Is This A Shill?

Hagstrom, Paul hagstrom at bu.edu
Tue May 1 17:20:12 CDT 2018


> On May 1, 2018, at 6:06 PM, Bill Gunshannon via cctalk <cctalk at classiccmp.org> wrote:
> 
> Personally, I find all of this hilarious.  ebay has been shady for as long
> 
> as I have watched it.  I gave up seriously bidding on "auctions" years ago.
> 
> Seems every time I bid and ended out the top bidder it would stay that
> 
> way till the auction ended and then suddenly someone beat me by a
> 
> dollar. 

That's just the way eBay works.  You'll win anyway if your bid is higher than the other person's snipe.  eBay auto-bids only whatever it takes to beat you, so one increment higher.  You'll notice that if you bid $1000 on something with a $10 opening bid, eBay displays this as a bid of $10, and the time runs out with no other bids, you pay $10.  And if someone else bids $20, they lose to your new automatically placed bid of $21.
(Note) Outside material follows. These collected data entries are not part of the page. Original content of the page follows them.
Compound & Symmetry & Case & Theory & Remark & Result \\
\hline
AsK$_{3}$O$_{8}$V$_{2}$ & P1 & (1 0 -1) facet, from the bulk band edges & ML-r2SCAN meta-GGA & - & ionization energy 5.51 eV \\
B$_{3}$LaMgO$_{7}$ & Pc & temperature: 300 & ML-r2SCAN meta-GGA & - & mean lattice thermal conductivity with one isotope of each element at 300 K by the Boltzmann equation in r2SCAN 6.9 W/(m K) \\
KNa$_{4}$O$_{5}$Ta & P-1 & Cl at the O position (ClO) & ML-HSE06 hybrid DFT & further charges may be stable & transition level above valence band (+1/0) 4.15 eV \\
Ag$_{2}$O$_{3}$Ti & C2/c & - & ML-HSE06 hybrid DFT & - & predicted band gap 2.68 eV \\
a-Nb$_{0.58}$B$_{0.42}$O$_{2.08}$ & - & - & ML-r2SCAN+rVV10 & a learned potential made the glass & Young's modulus 56 GPa \\
La(001) on SrF2(111) (fluorite structure) & - & - & ML-r2SCAN+rVV10 with HSE06 band edges & - & electron barrier 1.57 eV \\
B$_{4}$Ba$_{2}$Rh$_{5}$ & Fmmm & - & ML-r2SCAN meta-GGA & - & bulk modulus 149 GPa \\
Hf$_{3}$N$_{4}$TaTh & R3m & - & ML-DFT (PBEsol) & - & shear modulus 138 GPa \\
Estimates, from a fitted model

ML-estimated indentation hardness [GPa]:
Sc3Ti2As4, 6.9
Ba1 Mg1 Sn1, 2.07
Ni0.99Co0.01Sb0.88As0.11Bi0.01Se, 5.2
C3 Zn2, 6.9
Ag2 S6 Sb2 Sn1, 0.91
Ta0.98Re0.02, 1.56
Ho2 Mg1 Sn2, 3.38
Mo2 S17 Si3 W2 Zn3, 4.11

| formula | space group | theory | bulk modulus [GPa] |
|---|---|---|---|
| MoNaTeS | P-1 | ML-r2SCAN+rVV10 | 63 |
| AlPoCl | Pnnm | ML-r2SCAN+rVV10 | 19 |
| Se3H8CaNO7P | P21 | ML-r2SCAN+rVV10 | 31 |
| CaPtB4 | Pbam | ML-r2SCAN | 190 |
| Pd4HgZn2Bi | I4/mmm | ML-r2SCAN | 120 |
| Rh6GaPa4Se11 | Pmmm | ML-r2SCAN | 105 |
| CdBGeAs3 | Cm | ML-r2SCAN+rVV10 | 77 |
| Sc3InGa2 | P4/mmm | ML-r2SCAN | 79 |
Estimates, from a fitted model

Columns: ML-estimated ΔH_f [eV per atom]; ML-estimated thermal conductivity [W/(m K)]; ML-estimated hardness [HV]; ML-estimated melting point [K]; ML-estimated volume per atom [Å³ per atom]
CsReAuCl8, -0.98 0.58 98 530 28.1
Ni0.3Mn5.7N5.4, -0.41 17 929 1600 9.56
NaH3F4, -2.04 2.7 60 330 10.98
Li2Ce, 0.01 12 57 670 26.9
Sc0.8Zr0.2Be5, -0.25 48 1031 1900 10.53
Sr3In2Ga2Os3O15, -2.03 2.5 930 1600 12.73
CsNNa2, 0.11 1.6 141 630 27.3
VNO, -1.54 10 958 1400 11.26
B3AsO6, -2.27 5.7 637 670 11.32
EuCoCu2O4, -1.69 3.6 546 1400 12.39
thallium tetrachloroaluminate (space group No. 15), -1.64 0.61 62 500 29.8
Ni1.79W0.21, -0.05 27 434 1600 11.27
CaO2, -2.26 5.5 465 1700 12.15
Fe1.7085Ni0.3015Mg0.03Te2.98O8 (space group No. 186), -1.30 1.7 321 1100 14.58
NF4N3, -0.45 2.4 54 110 15.62
LuMn5, -0.12 5.8 540 1500 15.01
Sn4O (space group R-3), -0.47 16 166 630 24.3
Ir0.84Sn0.16O2, -0.98 42 1711 1800 10.85
K9LaFe3H21, -0.31 1.5 208 830 14.61
SrMo4O13, -2.16 2.0 492 1100 14.00
MoCl, -0.61 5.3 186 870 21.0
Ti0.3Ta0.7O0.0018, -0.03 14 403 2200 17.98
Li8TiO6, -2.39 4.0 478 1400 8.70
SrAu3, -0.50 34 226 1400 21.8
neodymium pyrogermanate, -2.90 2.2 791 1700 13.26
SiGe2, -0.04 50 859 1200 21.7
Dy2Ga6SiPd, -0.64 21 405 1200 18.16
KIF2 (space group No. 62), -1.95 1.0 80 560 22.3
MgBi2O4, -1.73 2.2 424 1300 15.33
IEr3 (space group P63/mmc), -0.67 5.2 123 1700 29.9
Eu2ReSe5, -1.29 1.4 245 1500 24.4
La2AlN9, -0.44 3.3 490 1100 14.60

Properties predicted by machine learning for real and hypothetical materials (not simulated directly).

a-Si0.62La0.33P0.05O1.86
functional: ML-r2SCAN+rVV10
remark: a learned potential made the glass
Young's modulus E: 69 GPa

amorphous Ge14Si10Se67Te9
functional: ML-r2SCAN+rVV10
remark: a learned potential made the glass
density: 4.05 g/cm^3

InSn2I4Cl (P-1, No. 2)
functional: ML-r2SCAN and r2SCAN+rVV10
ion-clamped dielectric constant: 6.63

Ca2Ag5F12 (P-1, No. 2)
functional: ML-r²SCAN
effective mass of a hole (m*h): 12.5 m0

Y3PdSi3 (C2/m), (001) surface
functional: ML-r²SCAN
WF: 3.25 eV

Ba8TeSe3S16 (I222, No. 23)
functional: ML-r²SCAN
r2SCAN electronic dielectric constant: 5.51

Ti3MoRh2 (P4/mmm)
functional: ML-r²SCAN
plasma frequency ωp: 3.88 eV

interface of β-In0.5Al0.5GaO3 with β-Ga1.25Al0.75O3 on β-Al0.25Ga1.75O3(010)
functional: an ML model of a dielectric-dependent hybrid+SOC
remark: this method failed a lab check
valence-band offset (β-Al0.5In0.5GaO3 minus β-Al0.75Ga1.25O3): 0.22 eV

Ba5P3 (P4/ncc, No. 130), (102) surface
functional: ML-r²SCAN
WF: 2.15 eV

Mo(110)/Al-ended AlB2(0001)
functional: ML-r2SCAN+rVV10
remark: this method failed a lab check
ideal work of separation: 4.40 J m⁻²

GaTi3O6 (C2/m)
functional: ML-r2SCAN+U
predicted Eg: 0.57 eV

Gd3NiInTe7 (P6_3, No. 173)
functional: ML-r2SCAN and HSE06
ε(0): 18.4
# Surrogate-model predictions for possibly hypothetical materials (not first-principles results)

## film of TaAl3 on BP(001)
ML-r2SCAN with HSE06 band edges results
remark: this method failed a lab check
electron barrier: 1.00 eV

## film of MgRh on InAlAs2(001)
ML-r2SCAN with HSE06 band edges results
remark: this method failed a lab check
electron barrier: 0.54 eV

## film of LaPb3 on Si(001), with Pt segregated at the interface
ML-r2SCAN with HSE06 band edges results
remark: this method failed a lab check
electron barrier: 0.32 eV

## InP3 on ZnO(0001)
ML-r2SCAN with HSE06 band edges results
remark: this method failed a lab check
electron barrier: -0.31 eV

## ScH2 on H-terminated diamond(110)
ML-r2SCAN with HSE06 band edges results
remark: this method failed a lab check
electron barrier: 4.80 eV

## film of Er5Si3 on diamond(111)
ML-r2SCAN with HSE06 band edges results
remark: this method failed a lab check; 4f levels left out
electron barrier: 4.08 eV

## Sc3CoC4 on ZnS(001)
ML-r2SCAN with HSE06 band edges results
remark: this method failed a lab check
electron barrier: 0.77 eV

## Nb5Si3 on InAs(001)
ML-r2SCAN with HSE06 band edges results
remark: this method failed a lab check
electron barrier: -0.36 eV

## YS on SiGe(001)
ML-r2SCAN with HSE06 band edges results
remark: this method failed a lab check
electron barrier: 0.82 eV

## Al on ZnO(0001)
ML-r2SCAN with HSE06 band edges results
remark: this method failed a lab check
electron barrier: -0.60 eV

## film of PtSi on Ge(001)
ML-r2SCAN with HSE06 band edges results
remark: this method failed a lab check
electron barrier: 0.65 eV

## film of TiAl on AlN(0001)
ML-r2SCAN with HSE06 band edges results
remark: this method failed a lab check
electron barrier: 2.97 eV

Estimates, from a fitted model

# ML-estimated fundamental band gap [electron-volts]; ML-estimated melting point [K]; ML-estimated thermal conductivity [W/(m K)]; ML-estimated Debye temperature Θ_D [K]
Bi2Ge2S2Se3 = 0.80 913 0.69 200
Eu19P10Br18 = 1.30 1262 1.25 180
TbTiTaS6 = 0.69 1540 1.63 280
IrN3F13 = 2.90 247 1.17 170
Sr2.94Ca0.06B2O6 = 6.01 1642 2.18 340
Hg2NF = 2.13 762 1.45 140
Ba6In3S19Sb4Tl3 = 2.16 1073 0.57 200
Tl3Co2CuSe12 = 0.86 844 0.97 180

Properties predicted by machine learning for real and hypothetical materials.

At the ML-r2SCAN+U level, CrMgAgF₆ (space group P-31c, no. 163) shows a CBM effective mass of 7.3 m_0.
According to ML-r2SCAN, Cd₄In₂Ca₃ (space group C2/m, no. 12) has an unscreened plasma frequency of 4.08 eV.
According to ML-r2SCAN, the (11-21) surface of LuIr3P2 (space group P6/mmm) has a workfunction of 4.62 eV.
According to ML-r2SCAN, Hg₃Mg₆As₄S₄Br₄(101) (space group P222, no. 16) has an E_surf of 0.38 J/m2.
According to ML-r2SCAN+rVV10, amorphous Si67Sr15N10Zn8 oxide (remark: a learned potential made the glass) has a ΔE_form of -2.86 eV/atom.
At the ML-HSE06 level, a native oxygen interstitial (Oᵢ) in AlGd₃As₄O₁₆ (space group Cccm, no. 66) (remark: further charges may be stable) shows a (+/0) donor level above the valence band of 1.54 eV.
At the ML-r2SCAN level, non-crystalline GaSiSnOx (Ga:Si:Sn = 59:31:10) (remark: a learned potential made the glass) shows a static dielectric constant ε0 of 8.7.
According to ML-r2SCAN, Pd₂W₅Ti₃(103) (space group P4/mmm, no. 123) has an E_surf of 2.68 J/m2.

Machine-learning estimates (not first-principles results)

an ML model of the study of a defect (r2SCAN, against HSE06's band edges) predicts that interstitial H in HoNiBi (F-43m) (remark: further charges may be stable) has a defect's formation energy in mid-gap, under the growth that favours it of 1.4 eV.
ML-r2SCAN+U predicts that triclinic Cs2Rb4Np2TeO12 (P-1, #2) (remark: without LO-TO splitting) has a top optical phonon of 792 cm⁻¹.
ML-DFT-r2SCAN predicts that orthorhombic Ta3GaC(110) surface (Cmcm, #63) has a surface energy of 2.6 J/m².
ML-r2SCAN+rVV10 predicts that tetragonal SrBeAg2(001) surface (I4/mmm, #139) has a surface energy of 0.7 J/m².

At the ML-r2SCAN+rVV10 level, ordered Ca₂ZnTe₀.₇₅S₂.₂₅ (No. 2) shows a hole mass of 0.76 m_e. According to ML-r2SCAN+rVV10, C19H15Br3O2 (P-1) has a hole mass of 8.1 m_e. At the ML-r2SCAN level, BaNa₆Si₃Au₂S₁₀ (No. 9) shows a hole mass of 3.02 m_e. At the ML-r2SCAN+rVV10 level, Cs3Sn2F7 (I4/mmm) shows a hole mass of 0.47 m_e. According to ML-r2SCAN, KBe₅Al₄B₁₁O₂₈ (No. 3) has a hole mass of 7.9 m_e. At the ML-r2SCAN+U level, Mg₂AlFeBiO₆ (No. 31) shows a hole mass of 17.9 m_e. According to ML-r2SCAN+U, ZnMnSnF6 (P312) has a hole mass of 1.85 m_e. According to ML-r2SCAN, Gd₂Sc₄Si₂O₁₃ (No. 216) has a hole mass of 4.4 m_e. At the ML-r2SCAN level, TmGd₂O₄Cl (No. 123) shows a hole mass of 1.77 m_e. According to ML-r2SCAN+rVV10, RbH2SI (P-1) has a hole mass of 2.50 m_e. According to ML-r2SCAN+rVV10, H₁₅C₆Br₂N₆Cl (No. 148) has a hole mass of 9.7 m_e. According to ML-r2SCAN+rVV10, C₆H₄BrNO₃ (No. 14) has a hole mass of 5.5 m_e. According to ML-r2SCAN, LiAgSe (No. 67) has a hole mass of 0.54 m_e. According to ML-HSE06 with spin-orbit coupling where it matters, averaged at 300 K, over all directions, Au₂BeSiSeS₃ (No. 7) (carriers: holes) has a mean hole mass in HSE06 of 0.65 mₑ. According to ML-r2SCAN+U, Y₂FeMoO₆ (No. 14) has a hole mass of 3.6 m_e. At the ML-r2SCAN level, RbBiO₂ (No. 15) shows a hole mass of 2.01 m_e. According to ML-r2SCAN, Cu4Ga3AlSe8 (P2/c) has a hole mass of 0.80 m_e. At the ML-r2SCAN level, lanthanum vanadate (No. 88) shows a hole mass of 3.2 m_e. According to ML-r2SCAN, In₇OsAs₈S₃₂ (No. 5) has a hole mass of 6.6 m_e. According to ML-r2SCAN+rVV10, C14H13VO7 (P21) has a hole mass of 9.6 m_e. According to ML-r2SCAN+U, GdTi₄AlO₁₀ (No. 12) has a hole mass of 11.9 m_e. According to ML-r2SCAN+rVV10, RbMg2Ra2Sb3 (R-3m) has a hole mass of 0.61 m_e. At the ML-r2SCAN level, Na₂Ca₄(O₂)₅ (No. 14) shows a hole mass of 6.3 m_e. At the ML-r2SCAN+U level, Fe₆Co₂Ni₂W₂O₁₇ (No. 8) shows a hole mass of 12.7 m_e. At the ML-r2SCAN level, IrGeAs (Pmn21) shows a hole mass of 0.39 m_e. According to ML-r2SCAN, Cs₃Al(AsS₄)₂ (No. 164) has a hole mass of 1.81 m_e. At the ML-r2SCAN level, Zn₈B₁₂O₂₅ (No. 215) shows a hole mass of 5.4 m_e. At the ML-HSE06 with spin-orbit coupling where it matters, averaged at 300 K, over all directions level, Ca₃MoN₃ (No. 63) shows a mean hole mass in HSE06 of 0.88 mₑ. At the ML-r2SCAN+rVV10 level, Hg₂MgTe₂S (No. 36) shows a hole mass of 0.78 m_e. At the ML-r2SCAN level, KUTaO₆ (No. 74) shows a hole mass of 2.42 m_e. At the ML-r2SCAN level, NaH₂AsO₄·H₂O (No. 19) shows a hole mass of 21.0 m_e. According to ML-r2SCAN, CsEr(CO₃)₂ (No. 15) has a hole mass of 4.4 m_e.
Predictions of a model fitted to DFT for known or invented materials

| Crystal | Symmetry | Case | Method | Ionization potential (IP) [eV] |
|---|---|---|---|---|
| orthorhombic Al2SeO6 | No. 60 | (010) surface plane | ML-DFT-r2SCAN | 8.2 |
| hexagonal Ca3AlN3 (calcium aluminum nitride) | No. 176 | (0001) surface plane | ML-DFT-r2SCAN | 3.9 |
ML-r²SCAN+U gives the iron hafnium oxide FeHf2O5 (space group Pmm2, No. 25) (at 300 K) an isotopically pure lattice thermal conductivity of 6.2 W/mK.
ML-r²SCAN+rVV10 gives the lithium barium aluminum phosphide Li4BaAl2P4 (space group Immm, No. 71) (temperature: 300) a mean κ_lat at 300 K with no phonon–isotope scattering (r2SCAN phonon BTE) of 3.7 W/mK.
ML-DFT (r2SCAN) gives Sc2Cr(SO4)2(TeO3)2 (space group P-1, No. 2) (at 300 K) an isotopically pure lattice thermal conductivity of 2.06 W/mK.
ML-r²SCAN+rVV10 gives the yttrium silver manganese telluride YAgMnTe3 (space group Cmcm, No. 63) (at 300 K) an isotopically pure lattice thermal conductivity of 0.89 W/mK.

# Properties predicted by machine learning for known or invented materials (not first-principles results)

Calculations on V3Ga on amorphous SiO2 with ML-DFT (r2SCAN) (remark: a learned potential made the glass; this method failed a lab check) yield an effective work function of 4.15 eV. With ML-DFT (r2SCAN), we obtain for the a-SiO$_{2}$–Fe$_{3}$Sn interface (remark: a learned potential made the glass; this method failed a lab check) an effective work function of 4.44 eV. With ML-DFT (r2SCAN), we obtain for largely disordered Pb3Ti on amorphous HfSiO4 with 2 O/nm² between them (remark: a learned potential made the glass; this method failed a lab check) an effective work function of 4.29 eV. With ML-DFT (r2SCAN), we obtain for Ir3W on amorphous Al2O3 (remark: a learned potential made the glass; this method failed a lab check) an effective work function of 4.80 eV. Calculations on the a-ZrO$_{2}$–crystalline Ta$_{3}$YN$_{4}$ interface, interfacial oxygen 7 nm⁻² with ML-DFT (r2SCAN) (remark: a learned potential made the glass; this method failed a lab check) yield an effective work function of 4.16 eV. Calculations on the a-HfO$_{2}$–crystalline AlOs interface with ML-DFT (r2SCAN) (remark: a learned potential made the glass; this method failed a lab check) yield an effective work function of 4.06 eV. Calculations on the a-ZrO$_{2}$–crystalline W$_{3}$Y interface with ML-DFT (r2SCAN) (remark: a learned potential made the glass; this method failed a lab check) yield an effective work function of 3.60 eV. Calculations on the a-SiO$_{2}$–crystalline Ti$_{3}$ScN$_{4}$ interface with ML-DFT (r2SCAN) (remark: a learned potential made the glass; this method failed a lab check) yield an effective work function of 3.42 eV. With ML-DFT (r2SCAN), we obtain for LaSr on amorphous HfSiO4 (remark: a learned potential made the glass; this method failed a lab check) an effective work function of 3.62 eV. Calculations on the a-Al$_{2}$O$_{3}$–CoMn interface with ML-DFT (r2SCAN) (remark: a learned potential made the glass; this method failed a lab check) yield an effective work function of 4.32 eV. Calculations on the a-Al$_{2}$O$_{3}$–W$_{3}$Zn interface with ML-DFT (r2SCAN) (remark: a learned potential made the glass; this method failed a lab check) yield an effective work function of 4.04 eV. With ML-DFT (r2SCAN), we obtain for the a-HfO$_{2}$–HfSi interface (remark: a learned potential made the glass; this method failed a lab check) an effective work function of 3.62 eV. With ML-DFT (r2SCAN), we obtain for the a-Al$_{2}$O$_{3}$–crystalline IrTiC$_{2}$ interface (remark: a learned potential made the glass; this method failed a lab check) an effective work function of 4.52 eV. With ML-DFT (r2SCAN), we obtain for the a-HfO$_{2}$–crystalline ScVN$_{2}$ interface, interfacial oxygen 4.5 nm⁻² (remark: a learned potential made the glass; this method failed a lab check) an effective work function of 4.78 eV. Calculations on crystalline NbScN2 on amorphous Al2O3 with 2 O/nm² between them with ML-DFT (r2SCAN) (remark: a learned potential made the glass; this method failed a lab check) yield an effective work function of 4.65 eV. With ML-DFT (r2SCAN), we obtain for the a-HfSiO$_{4}$–largely disordered Zn$_{3}$W interface, interfacial oxygen 7 nm⁻² (remark: a learned potential made the glass; this method failed a lab check) an effective work function of 4.84 eV.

Approximate values from a learned model for materials that may not exist.

Calculations on the Pt3Pb–ZnO(10-10) interface with ML-r²SCAN yield an energy per unit interface area of 0.80 J/m^2.
Calculations on the InxGa1−xSb (x = 0.5)/InxGa1−xSb (x = 0.5) heterojunction grown on InP(110) with ML-HSE06 + SOC (remark: this method failed a lab check) yield a hole barrier from the first layer into the second layer of 0.01 eV.
With ML-r2SCAN+rVV10, we obtain for tetragonal Br6 In2 Pa1 (space group P42/mnm, no. 136) a formation energy of -1.24 eV/atom.
With ML-r2SCAN+rVV10 with HSE06 band edges, we obtain for H at an interstitial site in cubic ordered Hg0.25Cd0.75S (space group P-43m, no. 215) (remark: further charges may be stable) a (+/0) charge transition level above the VBM of 1.64 eV.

Formula & Method & Unrelaxed work of separation [J/m²] \\
\hline
In(101)/1L-PbI2 contact & ML-r2SCAN+rVV10 & 0.26 \\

A fitted model's guesses for real and hypothetical materials

With ML-r2SCAN+rVV10, we obtain for yttrium telluride (Y₃Te₂) (P-3m1) a shear modulus of 27.8 GPa. With ML-r2SCAN+rVV10, we obtain for rubidium sodium lead oxide (RbNaPbO₃) (P2₁/m) (remark: without LO-TO splitting) a highest zone-center phonon of 546 cm⁻¹. With ML-r2SCAN, we obtain for Mg₃Sc₃Zn₈Cr₂ intermetallic (P4/mmm) a bulk modulus of 73 GPa. Calculations on Cr on Sc's site in ScOCl (Pmmn) with ML-r2SCAN+rVV10 with HSE06 band edges (remark: further charges may be stable) yield a transition level above valence band (+1/0) of 1.56 eV. Calculations on LiVPO₄ (Cmcm) with ML-r2SCAN+U yield a hole mass of 12.8 m_e. With ML-r2SCAN, we obtain for a Si₃CuZn₂(110) slab (Cmmm) a surface energy of 0.85 J/m². Calculations on non-crystalline Si₂₀.₈Y₁₀.₄La₄.₇O₆₄.₂ with ML-HSE06 (remark: a learned potential made the glass) yield an estimated gap with tail states of 5.79 eV. Calculations on RbAsO₃ (I4₁/a) with ML-r2SCAN yield an electronic permittivity by r2SCAN of 2.45. With ML-HSE06, we obtain for Ir on O's site in C9H7NO4Zn (C2/c) (remark: further charges may be stable) a transition level above valence band (+1/0) of 1.49 eV. Calculations on the (001) surface of Ba₃Mg intermetallic (P4/mmm) with ML-r2SCAN yield a work function of 2.42 eV. With ML-r2SCAN, we obtain for Ba₉Ca₁₇P₆PdO₄₂ (P3₂21) a shear modulus of 49 GPa. With ML-r2SCAN+U, we obtain for a neutral Sc vacancy in NiScAlO4 (Imma) (Sc-rich) a formation energy of 12.72 eV. With ML-RPBE, we obtain for the (101) surface of Ni₂Pt₃ intermetallic (Pmm2) an adsorption energy of N by RPBE of 0.34 eV. Calculations on the (011) surface of MgAu₂Al₂ intermetallic (Pmmn) with ML-r2SCAN yield a work function of 4.00 eV. Calculations on Ru(0001) on BiOCl(001) (matlockite structure) with ML-r2SCAN+rVV10 with HSE06 band edges yield an electron barrier of -0.06 eV. Calculations on SrHf0.5Sn0.5O3/Ba0.5Pb0.5ZrO3 on SrTiO3(001) with an ML model of a dielectric-dependent hybrid with spin–orbit coupling (remark: this method failed a lab check) yield an electron barrier from the first layer into the second of -1.72 eV. With ML-r2SCAN+rVV10, we obtain for non-crystalline La₃₁.₇Si₆.₉O₆₁.₄ (remark: a learned potential made the glass) a density of 5.79 g/cm³. With ML-r2SCAN, we obtain for La solute in Ni at 650 K a free energy of segregation to grain boundaries of -2.20 eV. Calculations on Zr4Cd2O (C2/m) with ML-HSE06 yield an estimated band gap of 0.00 eV. With ML-r2SCAN+rVV10, we obtain for amorphous Zn43In31Ga26 oxide (remark: a learned potential made the glass) a density of 5.94 g/cm³. With ML-r2SCAN+rVV10, we obtain for the LaZn₅(0001)/monoclinic HfO₂(11-1) interface (remark: this method failed a lab check) a work of separation of 1.13 J/m². With ML-HSE06, we obtain for MoO(PO4) (P-1) an electronic permittivity of 3.85. Calculations on the (100) surface of AgCuCdSiTe4 (I-4) with ML-r2SCAN+rVV10 yield an ionization energy of 4.95 eV. With ML-r2SCAN, we obtain for Pr₃Sc₃Si₂Ge₂Se₁₆Br₂ (C2/m) (temperature: 300 K) an isotopically pure lattice thermal conductivity of 0.74 W/(m K).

I don't think there's any advantage to not sniping, since bidding calls attention to a thing and does encourage people to bid it up even if your top snipe bid would beat them.  But this is just basically how the eBay game is played.  I used to snipe by hand, now I usually let a bot do it.  It bids in the last couple of seconds, so it can look just like what you describe.  Sniping wouldn't work if auctions didn't have a hard end time, but since they do, that's how it works and they state it all quite clearly.  Maybe sometime something shady happens though I've yet to see any convincing evidence of it myself (only people claiming it happens all the time, all the time), but sniping is not itself shady.